You can delete all records of a processed file from the Krixik system with the delete method. This is the manual version of letting the expire_time run out on a file.

This overview of the delete method is divided into the following sections:

delete Method Arguments

The delete method takes a single (required) argument:

  • file_id (str) - The file_id of the processed file whose record you wish to entirely delete from Krixik servers.

delete Method Example

For this document's example we will use a pipeline consisting of a single parser module. We use the create_pipeline method to instantiate the pipeline, and then process a file through it.

# create an example pipeline with a single module
pipeline = krixik.create_pipeline(name="delete_method_1_parser", module_chain=["parser"])

# process short input file
process_output = pipeline.process(
    local_file_path=data_dir + "input/1984_very_short.txt",  # the initial local filepath where the input JSON file is stored
    local_save_directory=data_dir + "output",  # the local directory that the output file will be saved to
    expire_time=60 * 30,  # process data will be deleted from the Krixik system in 30 minutes
    wait_for_process=True,  # wait for process to complete before returning IDE control to user
    verbose=False,  # do not display process update printouts upon running code
    symbolic_directory_path="/novels/20th-century",
    file_name="1984_sample.txt",
    file_tags=[{"author": "Orwell"}, {"category": "dystopian"}, {"century": "20"}],
)

Let's see what the file's records look like with the list method:

# see the file's records with list
list_output = pipeline.list(symbolic_directory_paths=["/novels/20th-century"])

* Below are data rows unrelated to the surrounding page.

Simulation summary

r2SCAN+rVV10//rev-vdW-DF2 run on Al(CH3)ClI(ads) → AlClI(ads) + CH3(ads) on mixed-terminated (Al/Sc) Al3Sc(111) (remark: this method puts whole depositions too far uphill) finished: reaction energy for separately adsorbed reactants and products = 0.42 eV
DFT (PBEsol) run on B segregant at the N-terminated Rh(111)/TiN(111) coincidence interface, Γ = 1/1.00 atoms/nm², 16:13 interface supercell, twisted by 13.9°, TiN lattice strained -0.4% and -0.4% (remark: not checked against measurements; an idealized interface, with no sites tried inside the TiN) finished: impurity segregation energy at the preferred site with respect to an interstitial position in bulk Rh (negative = exothermic) = -0.24 eV
PBEsol at r2SCAN's lattice run on α-quartz SiO2 (P3221), Cu-C pair (Cu_i–C_Si), charge state +2, C1 symmetry finished: ⟨d(C–O)⟩ over 3 O neighbors of the defect C = 1.290 angstrom
RPBE ΔSCF on r2SCAN+rVV10 geometries run on pristine Ir(111), C atom (bonded to H and 2 C, and to 2 Ir of the surface) of intact adsorbed RuCp2, adsorbate coverage of 0.98 per nm² (remark: not checked against measurements; partly dissociated, with a bond stretched by over 18%; at best metastable, as a reacted form is lower) finished: binding-energy shift ΔEB of the C 1s level from that of C bound to H, 2 C and Ru in gaseous Cp2Ru after addition of the adsorbate-free surface's work function φ = -0.19 eV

Simulation summary

Compound  Space group  Theory  Result  expt.
aluminum arsenate (AlAsO4)  I-4, No. 82  diffusion Monte Carlo on cohesion (with LDA's fixed nodes, against r²SCAN)  change in cohesive energy on going from DFT to diffusion QMC 0.09 eV/atom  -
Ga2Hf5N3  R-3m  DFT (r2SCAN)  total magnetic moment per atom 0.00 μB per atom  -
BiGaO4  P2/c, No. 13  hybrid DFT (HSE06)  ΔEf -1.18 eV/atom  -
Gd2S3-type yttrium oxide  -  DFT (r2SCAN)  ΔEf -3.77 eV/atom  Y2O3 (Ia-3): formation enthalpy -1905.3 kJ/mol (298 K)
Rb2Se2  P-62m  DFT (r2SCAN)  ΔEf -1.11 eV/atom  -
YHf2N  Cmmm  DFT (r2SCAN)  crystallographic density Dx 9.90 g cm⁻³; decomposition energy (negative if stable) 104 meV atom⁻¹; cohesive energy of the solid 6.33 eV/atom; total DOS at the Fermi energy 0.83 per eV per atom  -
Pd3Au7  C2/m, No. 12  DFT (r2SCAN)  ΔEf -0.10 eV/atom  -
Ti8AlC4  I4/m, No. 87  DFT (r2SCAN)  atomic volume 13.4 Å3/atom  -
VSe4I  C2/c, No. 15  r²SCAN+D4  total magnetic moment per atom 0.00 μB per atom  -
ZrTi4Be5  P4/mmm  PBEsol+DMFT at 600 K with a fixed double counting, paramagnetic  DMFT bandgap Eg in the PM phase 0.0 eV; DMFT mass enhancement 1/Z 1.16; Sommerfeld coefficient γ per formula unit from DMFT 5.4 mJ/(mol K²); largest unscreened (instantaneous) local moment along one axis within DMFT 1.71 Bohr magnetons; maximum persistent local magnetic moment along one axis in the paramagnetic state (DMFT) 0.10 Bohr magnetons  -
GaZr3N2  P63/mmc  DFT (r2SCAN)  ΔEf -1.48 eV/atom  -
(001)-oriented Cs2KMg2F7 surface  I4/mmm, No. 139  DFT (r2SCAN)  ionisation energy 5.74 eV  -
crystal  symmetry  system  functional  result  expt.
AgS2Sb  Pnma  -  PET-OMAD-S (machine-learned potential)  E_form -0.21 eV atom⁻¹  AgS2Sb (phase not stated): formation enthalpy -103 kJ/mol (298 K, EMF)
Ba2NiO6Sb  Fm-3m  Sn_{Sb}, 1 out of 4  BLYP  mean density of states in a window of roughly ±0.4 eV centred on E_F 0.533 states/eV per atom  -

First-principles data

triclinic KSeO4 (space group P-1)
functional: SCAN
calculated band gap: 4.06 eV

orthorhombic C4H6N2Te2Pb (space group Pmmn), at 1 GPa
functional: HSE06+D3
calculated band gap: 2.40 eV

monoclinic ReSnTeS2Se (space group Cm), +3% biaxial strain in the (010) plane
functional: r2SCAN
density of states within about 0.4 eV of the Fermi level: 0.373 states/eV per atom
energy relative to the unstrained cell: 8.995 meV/atom
mean in-plane stress, positive in tension: 1.754 GPa

monoclinic Si4C3Ge (space group Pm)
functional: r2SCAN
volume: 12.6 Å³/atom

monoclinic C4H10F4PbS2 (space group P2_1/c)
functional: HSE06+D3
density: 2.931 g/cm³
mean distance to the nearest neighbour: 1.388 Å
lattice constant a: 7.239 Å
lattice constant b: 11.64 Å
lattice constant c: 12.25 Å
β of the conventional cell: 117.2 °

1T-SnSe2 (space group P-3m1), +1.5% biaxial strain in the (10-10) plane
functional: rev-vdW-DF2
remark: doubtful: the gap is so narrow that the bands may be inverted
mean electron effective mass: 0.29 m_e
measured: unstrained SnSe2 (trigonal, P-3m1): electron mass 2.9 m_e (density-of-states)

tetragonal AgGaTe2 (space group I-42d)
functional: r2SCAN
hole mass (harmonic mean over directions): 0.165 m_e

monoclinic Pb5SO8 (space group P2_1/c), +2% biaxial strain in the (001) plane
functional: r2SCAN
energy relative to the unstrained cell: 2.244 meV/atom
mean in-plane stress, positive in tension: 0.977 GPa

monoclinic IrCo4 (space group C2/m), -2.4% uniaxial strain along [100]
functional: PBEsol
net magnetic moment: 1.14 μB/atom

RhBO3 (space group R-3c)
functional: PBEsol+DMFT
largest lasting moment of a d shell in the paramagnet: 0.000 μB
largest instantaneous moment of a d shell: 1.012 μB

tetragonal Al5P2AsSb2 (space group I-4m2)
functional: r2SCAN
formation energy: -0.47 eV/atom

Hf2MoGe2 (space group P4/mbm)
functional: SG4
formation energy: -0.73 eV/atom

hexagonal PuSi2 (space group P6/mmm)
functional: HISS
remark: not the ground state
volume: 19.1 Å³/atom
measured: PuSi2 (I41/amd): volume 17.99 Å³/atom (diffraction)

trigonal RbCrVCl6 (space group P312)
functional: r2SCAN
calculated band gap: 0.62 eV

monoclinic Ca2NiI (space group P2_1/m)
functional: PET-OMat-S (machine-learned potential)
volume: 28.4 Å³/atom

rhombohedral RuPd2Si4 (space group R-3m)
functional: PBEsol
formation energy: -0.36 eV/atom

hexagonal Zn4ScGaO7 (space group P6_3/mmc)
functional: HSE06
calculated smallest direct gap: 3.198 eV

hexagonal FeIn (space group P6/mmm), spins up-up-down
functional: WC
net magnetic moment: 0.33 μB/atom

orthorhombic Co4CuNiAl2 (space group Cmmm)
functional: PBEsol+DMFT
largest lasting moment of a d shell in the paramagnet: 0.639 μB
largest instantaneous moment of a d shell: 1.492 μB
mass enhancement of the quasiparticles: 2.022

tetragonal Ca2Ni2O5 (space group P4/mmm), +3.6% biaxial strain in the (110) plane
functional: PET-OMAD-S (machine-learned potential)
energy relative to the unstrained cell: 22.36 meV/atom
mean in-plane stress, positive in tension: 8.643 GPa

LaNiO6I (space group P312)
functional: BLYP
volume: 14.8 Å³/atom

orthorhombic Pd4NiAgSn2 (space group Pmmm)
functional: PBEsol
density of states within about 0.2 eV of the Fermi level: 0.434 states/eV per atom

trigonal Ge9Si2C (space group P3m1)
functional: PBEsol
formation energy: 0.25 eV/atom

trigonal Ga6P2AsSb3 (space group P3m1), on the lattice of Al6P2AsSb3
functional: PBEsol
shear modulus (Hill average): 36.00 GPa
Young's modulus (Hill average): 89.10 GPa
elastic constant C11: 108.1 GPa
elastic constant C12: 34.19 GPa
elastic constant C13: 23.49 GPa
elastic constant C33: 131.1 GPa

DFT results

formula & case & method & remark & result \\
\hline
Cu solute at the bcc Mo Σ17(530)[001] STGB & substitutional solute on the Mo site, 1.15 atoms nm⁻² & r2SCAN + Landauer transport & this method missed its lab check on pure metals' clean boundaries; may not be converged & RA_doped − RA_clean -0.060 fΩ m²; specific resistance (resistance × area) 0.800 fΩ m²; 1 − T̄ (T̄ = mean electron transmission probability) 48.9 %; G/A (Landauer) 0.6113 ×10¹⁵ S/m² \\
O guest atom in an interstitial hole of the asymmetric 86° (8 9̄ 1 5)/(4 3̄ 1̄ 1̄5) grain boundary of A3 (hcp) Ru & MLFF-screened site, rank 58 out of 143 counting from the most stable, areal solute concentration 0.97 atoms/nm² & r2SCAN + Landauer transport & this method missed its lab check on pure metals' clean boundaries & RA_doped − RA_clean 0.054 fΩ m²; specific resistance (resistance × area) 0.868 fΩ m²; mean electron reflectivity seen from the (8 9̄ 1 5) grain 55.9 %; mean electron reflectivity seen from the (4 3̄ 1̄ 1̄5) grain 61.6 %; G/A (Landauer) 0.6766 ×10¹⁵ S/m² \\
fcc Cu Σ3(111)[11̄0] symmetric tilt GB (coherent twin) with Cl solute & substitutional solute on the Cu site, 6.02 atoms nm⁻² & LAK + Landauer transport & the same calculation in r2SCAN missed its lab check on pure metals' clean boundaries; the solute hardly binds there; the solute's site lies off the boundary plane; the solute changed the boundary's structure; the solute may have parted the grains; may not be converged & RA_doped − RA_clean 7.37 fΩ m²; specific resistance (resistance × area) 7.40 fΩ m²; 1 − T̄ (T̄ = mean electron transmission probability) 89.2 %; G/A (Landauer) 0.1206 ×10¹⁵ S/m² \\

# nicely print the output of this list
print(json.dumps(list_output, indent=2))
{
  "status_code": 200,
  "request_id": "46faf749-b758-42d7-8b82-f1f8e8dcb54d",
  "message": "Successfully returned 1 item.  Note: all timestamps in UTC.",
  "warnings": [],
  "items": [
    {
      "last_updated": "2024-06-05 15:31:35",
      "process_id": "0db7cc1d-06c9-13e3-483d-82255c145dd2",
      "created_at": "2024-06-05 15:31:35",
      "file_metadata": {
        "modules": {
          "module_1": {
            "parser": {
              "model": "sentence"
            }
          }
        },
        "modules_data": {
          "module_1": {
            "parser": {
              "data_files_extensions": [
                ".json"
              ],
              "num_lines": 2
            }
          }
        }
      },
      "file_tags": [
        {
          "author": "orwell"
        },
        {
          "category": "dystopian"
        },
        {
          "century": "20"
        }
      ],
      "file_description": "",
      "symbolic_directory_path": "/novels/20th-century",
      "pipeline": "delete_method_1_parser",
      "file_id": "ad927578-a8f1-4ace-acbc-3dee2391075c",
      "expire_time": "2024-06-05 16:01:35",
      "file_name": "1984_sample.txt"
    }
  ]
}

The file's records are properly showing up.

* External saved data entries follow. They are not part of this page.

At the DFT (PBEsol) level, tetragonal GaPPt5 [P4/mmm] shows a density of states within about 0.4 eV of the Fermi level of 0.212 states/eV per atom.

## Al1 In1 P2 (P-4m2, no. 115), vacancy on the indium sublattice (VIn)
r²SCAN with HSE06 band edges results
unpaired electron number in the q = +3 state: 0.00
unpaired electron number in the q = +1 state: 0.00
unpaired electron number in the q = -1 state: 2
unpaired electron number in the q = -2 state: 1
unpaired electron number in the q = -3 state: 0.00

At the PBEsol level, SnHfPb2O6 [P4/m, No. 83] (-1.5% biaxial strain in the (001) plane) shows a lattice constant a of 5.631 Å, a c-axis length of 4.209 Å, a density of 10.05 g cm⁻³, a mean distance to the closest neighbouring atom of 2.162 Å, a minimum first-shell coordination distance d_min of O of 2.023 Å and a distance from oxygen to the furthest atom in its first coordination sphere of 2.104 Å.
According to PBE, WMoGeSi3 [Amm2] has a lattice constant a of 4.603 Å, a cell length b of 4.600 Å, a c-axis length of 7.968 Å, a density of 8.597 g cm⁻³, a mean distance to the closest neighbouring atom of 2.622 Å and a minimum first-shell coordination distance d_min of Ge of 2.642 Å.
According to PBE, Al3GaIn2N6 [P31m, No. 157] (P31m order with 67% unlike pairs) has a lattice constant a of 5.690 Å, a c-axis length of 5.358 Å, a density of 5.132 g cm⁻³ and a mean distance to the closest neighbouring atom of 1.952 Å.
According to PBEsol, CdZnBe2O4 [Pm, No. 6] has a lattice constant a of 4.710 Å, a cell length b of 2.932 Å, a c-axis length of 5.657 Å, a density of 5.523 g cm⁻³, a mean distance to the closest neighbouring atom of 1.747 Å and a β (conventional cell) of 90.76 deg.
According to PBEsol, CoFe3Li4O8 [R-3m, No. 166] (-0.5% uniaxial strain along [0001]) has a lattice constant a of 5.772 Å, a c-axis length of 14.33 Å, a density of 4.606 g cm⁻³, a mean distance to the closest neighbouring atom of 1.996 Å, a minimum first-shell coordination distance d_min of Co of 1.934 Å and a distance from cobalt to the furthest atom in its first coordination sphere of 1.934 Å.
According to PBE, Pd5PtSn2 [Pmm2] (at 2.5 GPa) has a lattice constant a of 4.642 Å, a cell length b of 5.765 Å, a c-axis length of 4.859 Å, a density of 12.32 g cm⁻³, a mean distance to the closest neighbouring atom of 2.811 Å and a Pt-site bond length averaged over the 12 nearest neighbours of 2.845 Å.
According to PBE+D3(BJ), MoWSe3S [P3m1, No. 156] has a lattice constant a of 3.246 Å, a c-axis length of 12.58 Å, a density of 7.936 g cm⁻³ and a mean distance to the closest neighbouring atom of 2.490 Å.
According to PBEsol, ZrPb3O5 [I4/mcm, No. 140] (at 1.5 GPa) has a lattice constant a of 6.860 Å, a c-axis length of 12.00 Å, a density of 9.327 g cm⁻³, a mean distance to the closest neighbouring atom of 2.189 Å, a minimum first-shell coordination distance d_min of Zr of 1.949 Å and a distance from zirconium to the furthest atom in its first coordination sphere of 1.949 Å.
According to rev-vdW-DF2, GeSb2Se2Te2 [R3m, No. 160] (+1.6% biaxial strain in the (0001) plane) has a lattice constant a of 4.228 Å, a c-axis length of 39.18 Å, a density of 5.991 g cm⁻³, a mean distance to the closest neighbouring atom of 2.894 Å, a minimum first-shell coordination distance d_min of Te of 2.837 Å and a distance from tellurium to the furthest atom in its first coordination sphere of 3.199 Å.
According to PBE, a sheet of InSe has a lattice constant a of 4.069 Å, a mean distance to the closest neighbouring atom of 2.675 Å, a separation of the outermost nuclei along the surface normal of 5.375 Å, a minimum first-shell coordination distance d_min of Se of 2.675 Å and a distance from selenium to the furthest atom in its first coordination sphere of 2.675 Å.
At the PBEsol level, Al3Nb2Ti3 [P63/mcm, No. 193] shows a lattice constant a of 7.785 Å, a c-axis length of 5.165 Å, a density of 5.027 g cm⁻³ and a mean distance to the closest neighbouring atom of 2.650 Å.
At the PBE level, Cu6V6B [Fd-3m, No. 227] shows a lattice constant a of 10.91 Å.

Now use the delete method and the file's file_id to delete that file:

# delete processed file's record and output with its file_id
delete_output = pipeline.delete(file_id=process_output["file_id"])

# nicely print the output of this deletion
print(json.dumps(delete_output, indent=2))
{
  "status_code": 200,
  "pipeline": "delete_method_1_parser",
  "request_id": "6e59e916-4233-4088-b85c-2dbe96425383",
  "message": "Successfully deleted file_id: ad927578-a8f1-4ace-acbc-3dee2391075c",
  "warnings": []
}

We can check that the file has been deleted by using the list method on the same symbolic_directory_path:

#  to confirm that the file has been deleted
list_output = pipeline.list(symbolic_directory_paths=["/novels/20th-century"])

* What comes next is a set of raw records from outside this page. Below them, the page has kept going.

| Formula | Symmetry | System | Functional | Remark | Result | lab value |
|---|---|---|---|---|---|---|
| orthorhombic CoFe2Pd | Pmmm | - | DFT-PBEsol | - | density of states within about 0.2 eV of the Fermi level 1.023 states/eV per atom; mean Fermi velocity 2.764 10⁵ m/s; spin polarisation near the Fermi level -69.87 %; largest spin moment on one atom 2.724 μB | - |
| orthorhombic Ca2CdMgPd | Imm2 | at the lattice parameters of Ca2MgPdZn | DFT-PBEsol | - | density of states within about 0.2 eV of the Fermi level 0.580 states/eV per atom | - |
| tetragonal FHZr2 | P-4m2 | under an applied pressure of 6 GPa | DFT (LDA) | - | density of states within about 0.2 eV of the Fermi level 0.388 states/eV per atom; mean Fermi velocity 3.639 10⁵ m/s | - |
| RuIr | P-6m2 | -0.5% biaxial strain in the (10-10) plane | SCAN | - | density of states within about 0.2 eV of the Fermi level 0.775 states/eV per atom; mean Fermi velocity 6.095 10⁵ m/s | - |
| Ta2V3C5 | P-6m2 | on the lattice of Ta2Nb3C5 | DFT-PBEsol | - | density of states within about 0.2 eV of the Fermi level 0.780 states/eV per atom; spin polarisation near the Fermi level 1.14 %; largest spin moment on one atom 0.625 μB | - |
| Pb7C | Amm2 | - | r2SCAN+SOC | - | density of states within about 0.2 eV of the Fermi level 0.418 states/eV per atom | - |
| Ti4WC5 | R-3m | +1.6% biaxial strain in the (0001) plane | DFT-PBE | - | density of states within about 0.2 eV of the Fermi level 0.273 states/eV per atom; energy relative to the unstrained cell 9.078 meV/atom; mean in-plane stress, positive in tension 8.762 GPa | - |
| tetragonal Ba2O6TiV | P4/mmm | - | DFT-PBEsol | - | density of states within about 0.2 eV of the Fermi level 0.260 states/eV per atom; spin polarisation near the Fermi level 39.40 %; largest spin moment on one atom 0.468 μB | - |
| orthorhombic Al4Ni3Pt | Cmmm | - | DFT-PBEsol | - | density of states within about 0.2 eV of the Fermi level 0.370 states/eV per atom | - |
| AuAg7InSn | Pm | -0.8% uniaxial strain along [001] | DFT (r2SCAN) | - | density of states within about 0.2 eV of the Fermi level 0.295 states/eV per atom; energy relative to the unstrained cell 0.282 meV/atom; uniaxial stress, positive in tension -0.488 GPa | - |
| TaP | P-6m2 | - | rSCAN | - | density of states within about 0.2 eV of the Fermi level 0.145 states/eV per atom | - |
| Ti2GaAl | Cmmm | +0.75% biaxial strain in the (100) plane | DFT (r2SCAN) | - | density of states within about 0.2 eV of the Fermi level 0.718 states/eV per atom; mean Fermi velocity 3.713 10⁵ m/s | - |
| tetragonal Co3CrSe4Tl2 | P-4m2 | - | DFT (LDA) | doubtful | density of states within about 0.2 eV of the Fermi level 0.527 states/eV per atom; spin polarisation near the Fermi level 39.51 %; largest spin moment on one atom 2.538 μB | - |
| tetragonal Al2CoRu | P4/mmm | - | vdW-DF-C09 | - | density of states within about 0.2 eV of the Fermi level 0.546 states/eV per atom; mean Fermi velocity 3.994 10⁵ m/s | - |
| tetragonal AgCuRu | I4mm | - | DFT-PBEsol | - | density of states within about 0.2 eV of the Fermi level 0.934 states/eV per atom; mean Fermi velocity 3.659 10⁵ m/s | - |
| BaYMn2O5 | P4/mmm | spins alternating (001) planes | DFT-PBEsol | - | density of states within about 0.2 eV of the Fermi level 0.110 states/eV per atom; largest spin moment on one atom 3.681 μB; energy relative to the ferromagnetic start -169.3 meV per Mn atom | BaYMn2O5 (P4/nmm): ordered moment 3.91 μB (for Mn, powder neutron diffraction) |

Formula & Space group & Theory & Volume [Å^3/atom] \\
\hline
NbOF3 & P212121 & r²SCAN+D4 & 13 \\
| formula | space group | system | method | remark | result |
|---|---|---|---|---|---|
| monoclinic HfO₂ | P2₁/c | W-for-Hf substitution, net spin 2 μB at charge 0 and 3 μB at charge -1 | DFT-HSE06 | from an extrapolated curve; such barriers missed their lab check, and real ones can be far lower | E_b,n (classical, CC diagram, q = 0 before capture) 0.07 eV; Marcus activation energy for electron capture by the defect in charge state 0 0.06 eV |
| β-Si3N4 | P63/m | Ge on Si's site next to a vacancy of N, on the N site with 3 Si neighbours at a mean 1.74 Å, net spin 0 μB at charge +1 and 1 μB at charge 0, in a metastable form at charge 0 | HISS | such barriers missed their lab check, and real ones can be far lower | E_b,n (classical, CC diagram, q = +1 before capture) 0.95 eV; Marcus activation energy for electron capture by the defect in charge state +1 0.80 eV |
We ran PET-OMAD-S (machine-learned potential) on Cd5SSe2Te2 (space group R3m, no. 160) and found that its cell volume per atom is 30 Å^3/atom. When Sr2CuO4 (space group I4/mmm) (-3% uniaxial strain along [001]) is calculated with LDA, the cell volume per atom is 12 Å^3/atom. We ran r2SCAN on Co4GeSi3 (space group P2_1, no. 4) (uniaxial [010] strain of +2.4%) and found that its unit-cell edge length a is 5.255 angstrom, its lattice parameter b is 6.142 angstrom, its unit-cell parameter c is 5.852 angstrom, its mass per unit volume is 6.903 g/cc, its ⟨d_NN⟩ is 2.283 angstrom and its shortest bond length from Co to its first coordination sphere is 2.271 angstrom. We ran PBEsol on OsSnSe (space group Pmn21) (remark: without LO-TO splitting) and found that its maximum zone-center phonon frequency (no LO-TO splitting) is 278 cm^-1.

# nicely print the output of this
print(json.dumps(list_output, indent=2))
{
  "status_code": 200,
  "request_id": "542fe670-ce77-4d33-b1ab-a6024c7360be",
  "message": "No files were found for the given query arguments",
  "warnings": [
    {
      "WARNING: the following arguments returned zero results": [
        {
          "symbolic_directory_paths": [
            "/novels/20th-century"
          ]
        }
      ]
    }
  ],
  "items": []
}

As expected, only one of the two previously processed files shows up; the other has been deleted.